**INSTRUCTIONS FOR THE TASK**
Please restate the listing below in full, word for word.

**DATA BELOW**
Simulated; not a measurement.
{"formula": "Ag4Sn", "space_group": "I4/m", "property": "Bader charges", "method": {"name": "r²SCAN, with Bader's analysis of the density", "program": "our DFT code", "known_error": "In our tests on over 100 crystals, our DFT code's and VASP's mean charges of an element differed by 0.01 e in the median, and by about 0.3 e at most, in perchlorates, where our DFT code's match a calculation with all the electrons."}, "notes": ["A Bader charge is not an oxidation state: in a salt it's usually smaller, and in an alloy it also counts how the atoms share the space.", "Our own script averages the atoms' charges, and gives any maximum of the density on a bond between two like atoms of a non-metal or metalloid to those atoms.", "Electrons between the atoms, as in an electride, count as an atom's unless the density has a maximum there.", "The values leave out spin–orbit coupling.", "The remaining notes are on the crystal's structure and ground state.", "r²SCAN puts grey tin, the reference for Sn, about 0.1 eV per atom too far below white tin, the metal (against the real difference in Mehl et al., arXiv:2010.07168). So a metal's formation energy can be about 0.1 eV too high for each Sn atom, as our fit to measured intermetallics also finds, with a wide scatter. That changes its energy above the hull only where elemental Sn is a competing phase."], "values": {"mean_charges_e": {"Ag": -0.07, "Sn": 0.27}, "mean_basin_volumes_Å3": {"Ag": 18.0, "Sn": 20.4}}, "structure": {"cell": {"a": 6.59, "c": 4.253}, "sites": [["Ag", "8h", 0.1955, 0.3981, 0], ["Sn", "2a", 0, 0, 0]], "relaxed_in": "r²SCAN", "starting_structure": "a calculated one, made by putting other elements into a structure from the Materials Project or the Crystallography Open Database and relaxing it with the learned potential PET-OMat"}, "ground_state": {"method": "r²SCAN", "program": "our DFT code", "energy_above_hull_meV_per_atom": 26, "magnetic_order": "none"}, "run_times": {"this_property": ["Our DFT code, r²SCAN single point with Bader charges (5 atoms, 1,215 k-points): 12 s on 4 vCPUs (AMD EPYC)."]}}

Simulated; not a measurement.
{"formula": "La4SbAs3", "space_group": "Pmmm", "property": "electric field gradients and quadrupole couplings", "method": {"name": "r²SCAN+rVV10", "program": "dft", "known_error": "In our tests on 74 crystals, 83 quadrupole couplings of various elements lay typically 10% from the measured ones, and within 25% four times in five, though small ones can be far off."}, "notes": ["The gradients are for atoms at rest. Vzz is the tensor's principal value of largest size. A coupling is the size of eQVzz/h, for the isotope's tabulated quadrupole moment Q (Stone, IAEA, INDC(NDS)-0833, 2021). A site's number counts its element's sites in the structure's order.", "Spin–orbit coupling is left out, which can move the gradients at and beside Sb. In our tests it moved some heavy elements' by next to nothing, and Bi's in Bi₂Se₃ by over half.", "At La1, La2, La3 and Sb, a coarser mesh of k-points may change the gradient by up to a quarter, or by 0.04 × 10²¹ V/m² where it is small."], "caution": "The crystal's structure or ground state is in some doubt; see the notes after the results.", "structure": {"cell": {"a": 4.42, "b": 6.279, "c": 8.875}, "sites": [["La", "1a", 0, 0, 0], ["La", "1c", 0, 0, 0.5], ["La", "2t", 0.5, 0.5, 0.262], ["Sb", "1e", 0, 0.5, 0], ["As", "1g", 0, 0.5, 0.5], ["As", "2s", 0.5, 0, 0.2522]], "relaxed_in": "r²SCAN+rVV10", "starting_structure": "a calculated one from the Alexandria database"}, "values": {"sites": {"La1": {"Vzz_1e21_V_per_m2": -2.64, "asymmetry": 0.23, "isotope": "139La", "quadrupole_coupling_size_MHz": 13.2, "highest_NQR_line_MHz": 2.8}, "La2": {"Vzz_1e21_V_per_m2": 1.73, "asymmetry": 0.19, "isotope": "139La", "quadrupole_coupling_size_MHz": 8.61, "highest_NQR_line_MHz": 1.84}, "La3": {"Vzz_1e21_V_per_m2": 1.26, "asymmetry": 0.39, "isotope": "139La", "quadrupole_coupling_size_MHz": 6.26, "highest_NQR_line_MHz": 1.32}, "Sb": {"Vzz_1e21_V_per_m2": -2.17, "asymmetry": 0.45, "isotope": "121Sb", "quadrupole_coupling_size_MHz": 28.6, "highest_NQR_line_MHz": 8.25}, "As1": {"Vzz_1e21_V_per_m2": 1.48, "asymmetry": 0.17, "Vzz_axis": "along b (towards a neighbouring La)", "isotope": "75As", "quadrupole_coupling_size_MHz": 11.1, "highest_NQR_line_MHz": 5.58}, "As2": {"Vzz_1e21_V_per_m2": 0.53, "asymmetry": 0.27, "Vzz_axis": "along b (towards a neighbouring La)", "isotope": "75As", "quadrupole_coupling_size_MHz": 4.02, "highest_NQR_line_MHz": 2.03}}}, "ground_state": {"method": "r²SCAN+rVV10", "program": "dft", "energy_above_hull_meV_per_atom": 25, "magnetic_order": "none"}, "notes_on_the_results": {"notes": ["By Löwdin's projections, As1's p orbital along the axis of Vzz holds 1.33 electrons, and the two across it 1.33 each on average; As2's p orbital along the axis of Vzz holds 1.33 electrons, and the two across it 1.34 each on average. These counts move charge from anions to cations, so they compare only between sites with like neighbours, and to about 0.03 electron. In our tests an imbalance of under 0.2 electron followed the gradient poorly.", "The remaining notes are on the crystal's structure and ground state.", "The ground state's bands, in r²SCAN+rVV10, touch or overlap only slightly, and that functional can close a real gap."]}, "run_times": {"this_property": ["r²SCAN+rVV10 single point with electric field gradients, 2 runs (8 atoms): 15 s (700 k-points) and 22 s (1,638 k-points) on 16 vCPUs (AMD EPYC).", "r²SCAN+rVV10 single point (8 atoms, 360 k-points): 16 s on 16 vCPUs (AMD EPYC).", "Together these used 14 vCPU-minutes."]}}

**SOLUTION FOR THIS PROBLEM**
Simulated; not a measurement.
{"formula": "Ag4Sn", "space_group": "I4/m", "property": "Bader charges", "method": {"name": "r²SCAN, with Bader's analysis of the density", "program": "our DFT code", "known_error": "In our tests on over 100 crystals, our DFT code's and VASP's mean charges of an element differed by 0.01 e in the median, and by about 0.3 e at most, in perchlorates, where our DFT code's match a calculation with all the electrons."}, "notes": ["A Bader charge is not an oxidation state: in a salt it's usually smaller, and in an alloy it also counts how the atoms share the space.", "Our own script averages the atoms' charges, and gives any maximum of the density on a bond between two like atoms of a non-metal or metalloid to those atoms.", "Electrons between the atoms, as in an electride, count as an atom's unless the density has a maximum there.", "The values leave out spin–orbit coupling.", "The remaining notes are on the crystal's structure and ground state.", "r²SCAN puts grey tin, the reference for Sn, about 0.1 eV per atom too far below white tin, the metal (against the real difference in Mehl et al., arXiv:2010.07168). So a metal's formation energy can be about 0.1 eV too high for each Sn atom, as our fit to measured intermetallics also finds, with a wide scatter. That changes its energy above the hull only where elemental Sn is a competing phase."], "values": {"mean_charges_e": {"Ag": -0.07, "Sn": 0.27}, "mean_basin_volumes_Å3": {"Ag": 18.0, "Sn": 20.4}}, "structure": {"cell": {"a": 6.59, "c": 4.253}, "sites": [["Ag", "8h", 0.1955, 0.3981, 0], ["Sn", "2a", 0, 0, 0]], "relaxed_in": "r²SCAN", "starting_structure": "a calculated one, made by putting other elements into a structure from the Materials Project or the Crystallography Open Database and relaxing it with the learned potential PET-OMat"}, "ground_state": {"method": "r²SCAN", "program": "our DFT code", "energy_above_hull_meV_per_atom": 26, "magnetic_order": "none"}, "run_times": {"this_property": ["Our DFT code, r²SCAN single point with Bader charges (5 atoms, 1,215 k-points): 12 s on 4 vCPUs (AMD EPYC)."]}}

Simulated; not a measurement.
{"formula": "La4SbAs3", "space_group": "Pmmm", "property": "electric field gradients and quadrupole couplings", "method": {"name": "r²SCAN+rVV10", "program": "dft", "known_error": "In our tests on 74 crystals, 83 quadrupole couplings of various elements lay typically 10% from the measured ones, and within 25% four times in five, though small ones can be far off."}, "notes": ["The gradients are for atoms at rest. Vzz is the tensor's principal value of largest size. A coupling is the size of eQVzz/h, for the isotope's tabulated quadrupole moment Q (Stone, IAEA, INDC(NDS)-0833, 2021). A site's number counts its element's sites in the structure's order.", "Spin–orbit coupling is left out, which can move the gradients at and beside Sb. In our tests it moved some heavy elements' by next to nothing, and Bi's in Bi₂Se₃ by over half.", "At La1, La2, La3 and Sb, a coarser mesh of k-points may change the gradient by up to a quarter, or by 0.04 × 10²¹ V/m² where it is small."], "caution": "The crystal's structure or ground state is in some doubt; see the notes after the results.", "structure": {"cell": {"a": 4.42, "b": 6.279, "c": 8.875}, "sites": [["La", "1a", 0, 0, 0], ["La", "1c", 0, 0, 0.5], ["La", "2t", 0.5, 0.5, 0.262], ["Sb", "1e", 0, 0.5, 0], ["As", "1g", 0, 0.5, 0.5], ["As", "2s", 0.5, 0, 0.2522]], "relaxed_in": "r²SCAN+rVV10", "starting_structure": "a calculated one from the Alexandria database"}, "values": {"sites": {"La1": {"Vzz_1e21_V_per_m2": -2.64, "asymmetry": 0.23, "isotope": "139La", "quadrupole_coupling_size_MHz": 13.2, "highest_NQR_line_MHz": 2.8}, "La2": {"Vzz_1e21_V_per_m2": 1.73, "asymmetry": 0.19, "isotope": "139La", "quadrupole_coupling_size_MHz": 8.61, "highest_NQR_line_MHz": 1.84}, "La3": {"Vzz_1e21_V_per_m2": 1.26, "asymmetry": 0.39, "isotope": "139La", "quadrupole_coupling_size_MHz": 6.26, "highest_NQR_line_MHz": 1.32}, "Sb": {"Vzz_1e21_V_per_m2": -2.17, "asymmetry": 0.45, "isotope": "121Sb", "quadrupole_coupling_size_MHz": 28.6, "highest_NQR_line_MHz": 8.25}, "As1": {"Vzz_1e21_V_per_m2": 1.48, "asymmetry": 0.17, "Vzz_axis": "along b (towards a neighbouring La)", "isotope": "75As", "quadrupole_coupling_size_MHz": 11.1, "highest_NQR_line_MHz": 5.58}, "As2": {"Vzz_1e21_V_per_m2": 0.53, "asymmetry": 0.27, "Vzz_axis": "along b (towards a neighbouring La)", "isotope": "75As", "quadrupole_coupling_size_MHz": 4.02, "highest_NQR_line_MHz": 2.03}}}, "ground_state": {"method": "r²SCAN+rVV10", "program": "dft", "energy_above_hull_meV_per_atom": 25, "magnetic_order": "none"}, "notes_on_the_results": {"notes": ["By Löwdin's projections, As1's p orbital along the axis of Vzz holds 1.33 electrons, and the two across it 1.33 each on average; As2's p orbital along the axis of Vzz holds 1.33 electrons, and the two across it 1.34 each on average. These counts move charge from anions to cations, so they compare only between sites with like neighbours, and to about 0.03 electron. In our tests an imbalance of under 0.2 electron followed the gradient poorly.", "The remaining notes are on the crystal's structure and ground state.", "The ground state's bands, in r²SCAN+rVV10, touch or overlap only slightly, and that functional can close a real gap."]}, "run_times": {"this_property": ["r²SCAN+rVV10 single point with electric field gradients, 2 runs (8 atoms): 15 s (700 k-points) and 22 s (1,638 k-points) on 16 vCPUs (AMD EPYC).", "r²SCAN+rVV10 single point (8 atoms, 360 k-points): 16 s on 16 vCPUs (AMD EPYC).", "Together these used 14 vCPU-minutes."]}}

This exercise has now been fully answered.